On the occasion of 30 August – the International Day of the Dissapeared – the Centre for Civic Education (CCE) pays respect to all victims of enforced disappearance and reminds of the right of families to know the fate of their loved ones who are listed as missing. Respecting human rights includes establishing the truth about the destinies of thousands of people who disappeared during armed conflicts.

Almost three decades have passed since the armed conflicts in the former SFRY, in which Montenegro also played a role. Unfortunately, this period has passed without adequate confrontation with the legacy of mass human rights violations, resulting in increasing tension in society, a lack of reconciliation, and a growing mitrust in institutions.

According to the data of the Group for Missing Persons, a multilateral mechanism for regional cooperation within the Berlin Process for the Western Balkans, 11,364 persons are still listed as missing in the former Yugoslavia. According to the International Committee of the Red Cross in Montenegro, 51 people are still missing, with 39 being sought in Kosovo, nine in Bosnia and Herzegovina and three in Croatia. This number has not changed in the past year, meaning there has been no progress in improving the mechanisms that could lead to the finding of these missing persons.

The past inefficiency in searching for missing persons reflects a lack of political will to prioritize this issue, which which has consequences in the general lack of public awareness. In support of this claim is the data that the CCE received as part of the research published in the publication “Transitional justice through the eyes of the citizens of Montenegro”, showing that around 70% of respondents do not know how to estimate the number of Montenegrin citizens who are still missing from the 1990s wars, with only 13% having approximate knowledge, stating that there are over 60 persons.

In order to adequately address the issue of the missing, it is necessary to urgently take several key actions. This includes intensifying efforts to establish facts about all victims and identify all gravesites and places of suffering in the territory of each of the countries, granting the status of civilian victims of war to family members of those who disappeared during armed conflicts in the former SFRY, passing a law on the missing, improving the existing legislative framework to engance the status of families of missing persons, and criminalizing enforced disappearance as a separate criminal offence.

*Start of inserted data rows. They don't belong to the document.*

Calculated properties

- monoclinic PtHf3S4Te4 (space group P2/m), neutral vacancy on the Te sublattice (V_Te) (site 2 of 2), cell size N_atoms = 24: OFR2 density of states within about 0.4 eV of the Fermi level 0.373 states/eV per atom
EAM (force field) predicts that Al3Pt (No. 11) (remark: doubtful: it relaxed to a cell whose proportions differ from the given one's by over 8%) has a cell volume per atom of 15.5 Å3/atom.
r2SCAN predicts that AuSnSb2 (Cmmm) has a cell volume per atom of 25.8 Å3/atom.
HSE06 predicts that NaBa4CuC2O10 (I-42m) (at 12 GPa) has a cell volume per atom of 12.9 Å3/atom.
TM gives Al4GaAsSb4 (No. 160) (-3% isotropic strain within the (0001) plane) (remark: doubtful: the cell isn't fully relaxed) a cell volume per atom of 26.6 Å3/atom.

Simulation summary

[SevenNet-l3i5 (machine-learned potential)] orthorhombic NbNiPd (Pmmm), (1+1) SL: bulk modulus = 199 GPa
[WC] rhombohedral silver indium selenide (AgInSe2) (R-3m): elastic constant C11 = 113.4 GPa, elastic constant C12 = 52.27 GPa, elastic constant C13 = 59.98 GPa, elastic constant C33 = 98.01 GPa
[rSCAN] tetragonal Mg2YGe2 (I4/mmm): density of states within about 0.4 eV of the Fermi level = 0.387 states/eV per atom
[DFT (PBEsol)] rhombohedral perovskite potassium niobate (remark: doubtful: two programs disagree under PBEsol): reflectance at 589 nm = 20.19 %, refractive index at 193 nm = 1.342, extinction coefficient at 193 nm = 0.283 [experiment: KNbO3 (amorphous): refractive index = 2.119 (barrier layer amorphised by He ion implantation, waveguide mode profiling)]
[DFT-LDA] BaSrAu2P2 (Pmm2), 2 + 2 superlattice: density of states within about 0.4 eV of the Fermi level = 0.253 states/eV per atom
[DFT (PBEsol)] A15 Cr3Pt: volume = 12.3 Å³ per atom [experiment: volume = 13.03 Å³/atom (diffraction)]
[evGW+BSE] orthorhombic dichlorophosphazene (PNCl2) (Cmc21): binding energy of the lowest direct exciton = 2.132 eV, energy of the lowest bright exciton = 6.698 eV, refractive index at 589 nm with excitons = 1.673 [experiment: PNCl2 (triclinic): refractive index = 1.649 (single crystal, middle principal value)]
[PET-OMat-S (machine-learned potential)] tetragonal Ni2MnFe (P4/mmm), (1+1) SL (remark: not the ground state): shear modulus (Hill average) = 70.35 GPa, Young's modulus (Hill average) = 168.3 GPa, elastic constant C11 = 116.2 GPa, elastic constant C12 = 48.65 GPa, elastic constant C13 = 97.13 GPa, elastic constant C33 = 222.0 GPa
[r2SCAN meta-GGA] tetragonal ordered Cd0.5Hg0.5Te (P4/nmm), (2+2) SL: density of states within about 0.4 eV of the Fermi level = 0.509 states/eV per atom
[DFT (PBEsol)] orthorhombic Nb5Ag (Cmmm): density of states within about 0.4 eV of the Fermi level = 0.948 states/eV per atom
[GFN1-xTB (tight binding)] hexagonal WNbS4 (P-6m2): volume = 16.8 Å³ per atom
[WC] tetragonal TaNbFe4Pt2 (P4/mmm), (1+1) SL: net magnetic moment = 0.67 μB per atom
[DFT (PBEsol)] orthorhombic Sc2ZnSe (Cmcm): density of states within about 0.4 eV of the Fermi level = 0.681 states/eV per atom
[DFT (PBEsol)] MnCoNi2 (P4/mmm): formation energy = -0.02 eV per atom
[DFT (PBEsol)] tetragonal ScPtPdCd (I-4m2): formation energy = -0.80 eV per atom
[DFT-LDA] Ti6SnPb (Pm-3), 1 + 1 superlattice: computed band gap = 0.00 eV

Experimentally, Fe2O3 (maghemite (γ)) has a saturation moment per atom of 0.5 μB.
Q: What does r2SCAN+U+rVV10 give for post-perovskite Fe2O3 in Cmcm?
A: The net magnetization is 0.0 μB/atom.

Q: What does r2SCAN give for NiFeV$_4$O$_{12}$ in P2/m (remark: the magnetic order is undecided)?
A: The net magnetization is 0.3 μB/atom.

Q: What does r2SCAN+rVV10 give for FeSbS in P2$_1$/c?
A: The net magnetization is 0.0 μB/atom.

Q: What does r2SCAN give for NiHf2N2 in I4/mmm?
A: The net magnetization is 0.0 μB/atom.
Within r2SCAN meta-GGA, La₆PdAl₂ intermetallic (P6̄2m) is found to have a La 5d electron count per atom (filled states) of 2.3, an E_F-referenced center of mass of the occupied La 5d partial DOS of -1.22 eV, a La 4f electron count per atom (filled states) of 0.1, an E_F-referenced center of mass of the occupied La 4f partial DOS of -0.99 eV, a Pd 4d electron count per atom (filled states) of 9.1 and an E_F-referenced center of mass of the occupied Pd 4d partial DOS of -3.57 eV.

Measurements on C4H10I3NZr (P-1) find a volume of 15.13 Å³/atom (223 K, diffraction). C4H10I3NZr (P-1) was studied in r²SCAN+rVV10, where its volume equals 14.6 Å3/atom.

Within r2SCAN meta-GGA, V (Pmma) is found to have a Re(ε) at 633 nm of 0.77 and an Im(ε) at 633 nm of 27.

Within r2SCAN meta-GGA, the lithium platinum aluminum germanide Li₄Pt₂AlGe (P4̄m2) is found to have a ρλ along the worst axis of 14.0 ×10⁻¹⁶ Ω m².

| Crystal | Space group | Case | experiment | Theory | Result |
|---|---|---|---|---|---|
| TiSiC2 | P3m1 | - | - | r²SCAN | calculated direct band gap 1.651 eV |
| InGaSeTe | Pbcm | - | - | PBEsol | ρ_calc 6.164 g cm⁻³; mean NN distance 2.707 Å; a 8.043 Å; unit-cell parameter b 8.065 Å; lattice parameter c 6.496 Å |
| BTaO4 | I4_1/amd | - | - | r²SCAN | ΔE_f -2.93 eV per atom |
| WTaGe2Si2 | C2/m | (010) biaxial strain, ε = +1% | - | PET-MAD-S 1.6 (machine-learned potential) | volume per atom 14.9 Å^3/atom |
| phosphorus trioxide | Fd-3m | - | - | r2SCAN+D3(BJ) | effective mass of electrons 2.72 m₀ |
| disilicon dinitride oxide | Cmc2_1 | (010) biaxial strain, ε = +1.5% | - | PBE+D3(BJ) | directional harmonic mean hole mass ⟨1/m_h*⟩⁻¹ 2.491 m₀; ΔE vs. the undeformed cell 5.227 meV/atom; mean in-plane normal stress in the tension-positive convention 4.643 GPa |
| cubic lutetium dihydride | - | (001) biaxial strain, ε = -3% | unstrained LuH2 (Fm-3m): volume 10.62 Å³/atom (diffraction) | PET-OMat-S (machine-learned potential) | volume per atom 10.2 Å^3/atom |
| AuCrSiO4 | Pnma | - | - | PBE+U | highest spin moment of any atom 2.950 Bohr magnetons |
| LuGaO3 | R32 | - | - | r²SCAN | directional harmonic mean hole mass ⟨1/m_h*⟩⁻¹ 1.976 m₀ |
| VLuS4 | I4_1/amd | -2% [110] uniaxial strain | - | r²SCAN | volume per atom 23.1 Å^3/atom |
| In3Pt2 | P-3m1 | - | - | CHGNet 0.3.0 (machine-learned potential) | volume per atom 21.0 Å^3/atom |
| Mg5S4Te | I-4m2 | - | - | PET-OMat-S (machine-learned potential) | volume per atom 25.1 Å^3/atom |
| platinum ditelluride | P-3m1 | - | - | r2SCAN+rVV10 | density of states N(E) averaged over approximately E_F ± 0.2 eV 0.391 states/eV per atom; average Fermi velocity 5.529 10⁵ m/s |
| CoIr | R-3m | (11-20) biaxial strain, ε = -0.8% | - | PBEsol | density of states N(E) averaged over approximately E_F ± 0.4 eV 1.278 states/eV per atom; highest spin moment of any atom 1.413 Bohr magnetons; ΔE vs. the undeformed cell 3.224 meV/atom; mean in-plane normal stress in the tension-positive convention -5.209 GPa |
| rock-salt strontium selenide | - | - | volume 30.23 Å³/atom (diffraction) | PBE+D3(BJ) | volume per atom 30.2 Å^3/atom |
| Zr4CBi4 | I4/mmm | - | - | PBEsol | ρ_calc 7.109 g cm⁻³; mean NN distance 2.681 Å; a 4.576 Å; lattice parameter c 27.06 Å; mean first-shell distance at the Bi site 2.997 Å |
| AlNb3C2 | P6_3/mmc | (0001) biaxial strain, ε = +1% | - | r2SCAN+D3(BJ) | density of states N(E) averaged over approximately E_F ± 0.4 eV 0.296 states/eV per atom |
| MgCo6Si6 | P6/mmm | - | - | PET-OMat-S (machine-learned potential) | B_0 184 GPa |
| CaCr2PAs | I4mm | - | - | TPSS | magnetic moment per atom 0.58 μB/atom |
| Al4Te2SeS | Pm | (100) biaxial strain, ε = +0.5% | - | LDA | directional harmonic mean hole mass ⟨1/m_h*⟩⁻¹ 1.439 m₀ |
| PbBeSTe | R3m | -1.2% [11-20] uniaxial strain | - | rev-vdW-DF2 | a 3.438 Å; lattice parameter c 27.50 Å; ρ_calc 6.739 g cm⁻³; mean NN distance 2.371 Å; minimum distance from Pb to its nearest neighbors 2.820 Å; longest Pb–X distance (X = first-shell neighbor) 2.820 Å |
| Ge8SSe7 | Cm | -2.25% uniaxial strain along [010] | - | rev-vdW-DF2 | a 9.004 Å; unit-cell parameter b 7.551 Å; lattice parameter c 10.95 Å; ρ_calc 5.201 g cm⁻³; mean NN distance 2.551 Å; minimum distance from Se to its nearest neighbors 2.580 Å |
| NbTaAl2N4O2 | P1 | (001) biaxial strain, ε = +2% | - | r²SCAN | calculated energy gap 3.08 eV |
| scandium aluminate | R3c | -3.6% [0001] uniaxial strain | - | PBEsol | ΔE vs. the undeformed cell 8.958 meV/atom; uniaxial normal stress (compression negative) -7.745 GPa |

According to DFT-PBEsol, Ag2 C1 Mg2 O1 (R3m) has a density of states N(E) averaged over approximately EF ± 0.2 eV of 0.235 states/eV per atom.

At the DFT-PBEsol level, Cr1 Cu1 S2 (R3m) ((0001) plane strained biaxially by -2%) shows a cell parameter a of 3.393 Å, a length of lattice vector c of 18.39 Å, a ρ of 4.881 g cm⁻³, a mean nearest-neighbour distance of 2.252 Å, a distance from sulfur to the closest atom in its first coordination shell of 2.178 Å and a maximum distance from S to its first-shell neighbors of 2.433 Å. Measurements on unstrained Cr1 Cu1 S2 (layered rhombohedral, ordered, R3m) find a = 3.48, c = 18.689 Å (hexagonal setting, powder X-ray diffraction).

According to TPSS, TaTiRu2Co2 (Imm2) (-4.5% biaxial strain in the (010) plane) has a calculated bandgap of 0.00 eV.

According to PBEsol0, Al2AsSb (P-4m2) (+2% biaxial strain in the (001) plane) has a calculated minimum direct band gap of 1.877 eV.

According to DFT-PBEsol, Ag1 Al1 Cd1 Sc1 (F4̄3m) has a density of states N(E) averaged over approximately EF ± 0.2 eV of 0.380 states/eV per atom and a mean Fermi speed of 6.380 10⁵ m/s.

At the DFT-HSE06 level, Ge2 Sb1 Sc1 Te5 (P3m1) ((0001) plane strained biaxially by -3%) shows a calculated minimum direct band gap of 0.626 eV.

According to MACE-MPA-0 (machine-learned potential), Mn1 S3 Sn1 (R3) has an elastic modulus C44 of 14.64 GPa, a Poisson's ratio (Voigt–Reuss–Hill average) of 0.297, a longitudinal sound speed in the polycrystalline material of 4.294 km/s, a vt (polycrystal) of 2.307 km/s and a θD from elastic constants of 273.8 K.

At the MACE-MPA-0 (machine-learned potential) level, Sc2Pd3Al3 (P-4m2) (+0.75% biaxial strain in the (001) plane) shows an average volume per atom of 16.7 Å3/atom.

Simulation summary

According to HSE06, Tl2SnTe3 (Pnma) has a theoretical E$_{gap}$ of 0.91 eV.
Experiment gives InGaS3 (P61) a band gap of 2.73 eV (imaging spectroscopic ellipsometry). According to HSE06, InGaS$_{3}$ (P6$_{1}$) has a theoretical E$_{gap}$ of 3.21 eV.
According to DD-RSH-CAM with spin-orbit coupling, NbSbO$_{5}$ (C2/c) has a theoretical E$_{gap}$ of 4.96 eV.
At the PBEsol level, Ga$_{2}$BiSb (I$\bar{4}$2d) shows a theoretical E$_{gap}$ of 0.00 eV.
According to r2SCAN+rVV10, Ba$_{2}$W$_{3}$O$_{10}$ (C2/m) has a theoretical E$_{gap}$ of 0.00 eV.
At the HSE06+D3 level, PbGe$_{2}$I$_{6}$ (P$\bar{3}$1m) shows a theoretical E$_{gap}$ of 2.58 eV.
At the GW (G₀W₀@r2SCAN) level, Mg(ClO$_{4}$)$_{2}$ (P2$_{1}$/c) shows a theoretical E$_{gap}$ of 10.14 eV.
According to HSE06, ZnZrNb$_{2}$O$_{8}$ (P2) has a theoretical E$_{gap}$ of 4.96 eV.
At the PBEsol level, Si2TeSe (Pm) shows a theoretical E$_{gap}$ of 0.00 eV.
At the an optimally tuned hybrid with spin-orbit coupling level, ZrGeO4 (I41/a) shows a theoretical E$_{gap}$ of 6.47 eV.
According to HSE06, Mg$_{3}$HgSe$_{4}$ (I$\bar{4}$2m) has a theoretical E$_{gap}$ of 2.51 eV.
Measurements on BeO (wurtzite, P63mc) find a band gap of 10.5 eV (approximate value). According to HSE06, B1 BeO has a theoretical E$_{gap}$ of 10.30 eV.
At the HSE06 level, MgGa$_{2}$Te$_{4}$ (I$\bar{4}$) shows a theoretical E$_{gap}$ of 2.26 eV.
At the an optimally tuned hybrid with spin-orbit coupling level, Cd2Sb2O7 (Fd-3m) shows a theoretical E$_{gap}$ of 2.82 eV.
As measured, TaSbO4 (phase not stated) has a band gap of 3.7 eV (powder). According to DD-r2SCANH with spin-orbit coupling, TaSbO$_{4}$ (I4$_{1}$/amd) has a theoretical E$_{gap}$ of 3.10 eV.
At the an optimally tuned hybrid with spin-orbit coupling level, Ag2TeS3 (Cc) shows a theoretical E$_{gap}$ of 2.01 eV.
According to GW (G₀W₀@r2SCAN), K2Si2S5 (C2/c) has a theoretical E$_{gap}$ of 5.43 eV.
According to DD-r2SCANH with spin-orbit coupling, CuIn$_{4}$AlSe$_{8}$ (P$\bar{4}$2m) has a theoretical E$_{gap}$ of 1.39 eV.
According to HSE06, BaSrMgWO$_{6}$ (F$\bar{4}$3m) has a theoretical E$_{gap}$ of 4.33 eV.
At the DD-r2SCANH with spin-orbit coupling level, BaSeO4 (Pnma) shows a theoretical E$_{gap}$ of 8.24 eV.
According to rev-vdW-DF2, Ge$_{5}$Te$_{6}$ (R$\bar{3}$m) has a theoretical E$_{gap}$ of 0.00 eV.
According to r2SCAN, NdCoRuSi2 (I-4m2) (remark: 4f levels left out) has a theoretical E$_{gap}$ of 0.00 eV.
According to HSE06, Ca3Ga2O6 (I4/mmm) has a theoretical E$_{gap}$ of 3.35 eV.
According to DD-RSH-CAM with spin-orbit coupling, Ra$_{2}$Sc$_{2}$O$_{5}$ (Pbam) has a theoretical E$_{gap}$ of 5.21 eV.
Simulation summary

DFT (PBEsol) predicts that Cs2IrO6Pd [#164] (remark: not the ground state) has a maximum local spin moment of 1.135 μB.
As measured, CoO3Ti (R-3) has an ordered moment of 3.08 μB (ilmenite, for Co, 1.5 K, neutron powder diffraction). DFT (r2SCAN) predicts that ilmenite CoO3Ti has a maximum local spin moment of 2.636 μB.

Crystal & Space group & System & Theory & Remark & Result \\
\hline
AlCu$_{2}$Mn Heusler alloy & Fm-3m & silicon replacing aluminum, 25% Si & HSE12s & doubtful: the k-mesh, or the interpolation on it, may be too coarse & DOS within ~0.4 eV of E$_{F}$ 0.262 states/eV per atom; spin polarization near E$_{F}$ -13.55 % \\
Al$_{2}$As$_{3}$In & Cc & germanium replacing indium, 1 in 8 & r2SCAN & - & calculated maximum gap around the Fermi energy 1.179 eV; calculated HOMO-LUMO energy gap ΔE$_{HL}$ 0.000 eV \\
Ge$_{2}$Na$_{2}$O$_{7}$Zr & P-1 & nitrogen replacing oxygen (site 4 of 7), 1 in 14 & HSE06 & - & a-axis lattice constant 5.644 Å; unit-cell edge length b 6.679 Å; lattice parameter c 9.312 Å; average nearest-neighbor distance at the doped site 1.818 Å; per-atom volume change ΔV/V$_{0}$ 1.183 % \\
Bi$_{5}$S$_{2}$SbTe$_{7}$ & Cm & nanosheet, 2 layers & vdW-DF2 & - & E$_{vac}$ − E$_{CBM}$ 4.81 eV \\
Gd2CCl & R-3m & (11-20) surface, 3.6 Å film & PBEsol & - & DOS within ~0.2 eV of E$_{F}$ 2.766 states/eV per atom; spin polarization near E$_{F}$ -54.15 %; maximum site-projected spin moment 6.825 Bohr magnetons \\
Ag2TeI6 & P-31m & sheet, 2 layers & HSE06+D3 & - & E$_{vac}$ − E$_{CBM}$ 4.19 eV \\
CdSnTe$_{4}$Zn$_{2}$ & C2/m & - & optPBE-vdW & - & DOS within ~0.2 eV of E$_{F}$ 0.172 states/eV per atom \\
TiAl3 & I4/mmm & In substituting for Al (site 3 of 5), 4.17% In & r2SCAN & - & DOS within ~0.4 eV of E$_{F}$ 0.365 states/eV per atom \\
2H β-GaSe & - & vanadium replacing gallium, 1 in 16 & PET-OMat-S+D3(BJ) (machine-learned potential) & - & substitution energy E$_{sub}$ 1.67 eV \\
Hf2Zr2TiSe10 & P3m1 & neutral O interstitial, 45-atom cell & r2SCANh & - & calculated maximum gap around the Fermi energy 0.673 eV; calculated HOMO-LUMO energy gap ΔE$_{HL}$ 0.673 eV \\
Nb$_{4}$SiZn & P4/mcc & - & PBEsol & without LO-TO splitting & highest Γ-point phonon frequency 421 cm⁻¹ \\
RbCr5S8 & C2/m & - & SevenNet-l3i5 (machine-learned potential) & - & E$_{f}$ -0.83 eV/atom \\
Ca5Ag4Zn & P4/mmm & (101) surface, 7.2 Å film & LDA & - & work function Φ 3.37 eV \\
Al$_{4}$Co$_{5}$Mn & P4/mmm & - & PBEsol & - & DOS within ~0.4 eV of E$_{F}$ 0.556 states/eV per atom; spin polarization near E$_{F}$ 40.33 %; maximum site-projected spin moment 2.638 Bohr magnetons \\
Cr$_{3}$NbNiTa & P2/m & - & PBEsol & - & a-axis lattice constant 4.940 Å; unit-cell edge length b 4.703 Å; lattice parameter c 6.818 Å; ρ 10.27 g cm⁻³; mean nearest-neighbor separation 2.503 Å; mean Ni–neighbor distance (6 nearest neighbors) 2.470 Å \\
Cu$_{2}$NiPd$_{3}$ & P4/mmm & - & HSE06 & - & calculated electronic band gap 0.00 eV \\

CCE calls on the Government of Montenegro and competent institutions to actively commit to effectively solving the issue of missing persons, explicitly aiming to preserve lasting peace and promote cooperation and reconciliation. The state has the responsibility to actively investigate the fates of the missing, provide effective mechanisms for searching and identifying moral remains, and ensure that those responsible for the disappearance are brought to justice. This is not only a human obligation towards victims and their families, but also a crucial step towards building trust in society, preventing future conflicts and creating the foundation for lasting reconciliation.

The International Day of the Disappeared was established on 30 August 1981, with the aim to remind us of the right of families to know the destiny of their loved ones who are listed as missing.